◆ REQUIREMENT ◆
Report how many lines of the data contain the string "potential". Add nothing.

◆ RECORDS FOR THE TASK ◆
First-principles data

When NaRbO (F-43m, no. 216) is calculated with PBEsol, the mean atomic volume is 20.3 Å^3/atom.
When WPt2 (Immm) (+1% biaxial strain in the (001) plane) is calculated with r²SCAN+D3(BJ)-ATM, the mean atomic volume is 15.3 Å^3/atom.
When Pt2ZrS2Te4 (P3m1, no. 156) is calculated with r²SCAN+rVV10, the mean atomic volume is 24.2 Å^3/atom.
We ran WC on LiAu2Sn (Fm-3m) and found that its mean atomic volume is 17.9 Å^3/atom.
We ran r²SCAN on SnLi2K2Te4 (Fmm2, no. 42) ((001) in-plane biaxial strain of +1.2%) and found that its mean atomic volume is 32.9 Å^3/atom.
When SnS3 (P4/mmm, no. 123) is calculated with r²SCAN, the mean atomic volume is 20.6 Å^3/atom.
When MgScCu4 (F-43m) is calculated with r²SCAN-L, the mean atomic volume is 14.5 Å^3/atom.
When AuS2 (Pa-3) is calculated with r²SCAN, the mean atomic volume is 19.6 Å^3/atom.
We ran r²SCAN on Ga2Al2P3As (P3m1, no. 156) and found that its mean atomic volume is 21.0 Å^3/atom.
When Ga2In2P3Sb (Cmm2, no. 35) is calculated with optB88-vdW, the mean atomic volume is 26.1 Å^3/atom.
When PtIr2Sc4 (R-3m, no. 166) is calculated with MACE-MPA-0 (machine-learned potential), the mean atomic volume is 19.1 Å^3/atom.
When ordered Mg0.75Zn1.25Ge (P-43m, no. 215) is calculated with r²SCAN+D3(BJ)-ATM, the mean atomic volume is 18.6 Å^3/atom.
We ran SevenNet-0 (machine-learned potential) on La2Ba2O2Se2S (C2/m, no. 12) and found that its mean atomic volume is 27.7 Å^3/atom.
We ran Stillinger-Weber (force field) on Zn3CdSeTe3 (R3m, no. 160) and found that its mean atomic volume is 28.2 Å^3/atom.
In the lab, unstrained SrRuO3 (Pnma) shows a volume of 12.08 Å³/atom (diffraction). We ran PBEsol on SRO (SrRuO3) (I4/mcm, no. 140) ((110) in-plane biaxial strain of -0.5%) and found that its mean atomic volume is 11.8 Å^3/atom.
When TiHf2Te6 (P-3m1, no. 164) is calculated with HSE06+D3(BJ), the mean atomic volume is 26.8 Å^3/atom.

{"compound": "4H-SiC", "space_group": "P63mc", "system": "C on Si's site next to P on Si's site, 4H polytype, charge +1, on the Si site with 4 C at 1.88 to 1.89 Å", "method": "DFT (r2SCAN)", "remark": "such values missed their lab check", "initial-state C 1s BE shift vs. pristine bulk (one atom, 1.0 Å from defect center) [eV]": 2.01, "initial-state C 1s BE shift vs. pristine bulk (one atom, 1.5 Å from defect center) [eV]": 4.11, "ΔE_B(C 1s) relative to the perfect crystal (initial state, mean of 2 atoms 2.3 Å from the defect centre) [eV]": 1.16, "ΔE_B(C 1s) relative to the perfect crystal (initial state, mean of 2 atoms 2.4 Å from the defect centre) [eV]": 1.15, "initial-state C 1s BE shift vs. pristine bulk (one atom, 3.0 Å from defect center) [eV]": 1.18, "initial-state C 1s BE shift vs. pristine bulk (one atom, 3.2 Å from defect center) [eV]": 1.32}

◆ EXERCISE OUTPUT ◆
2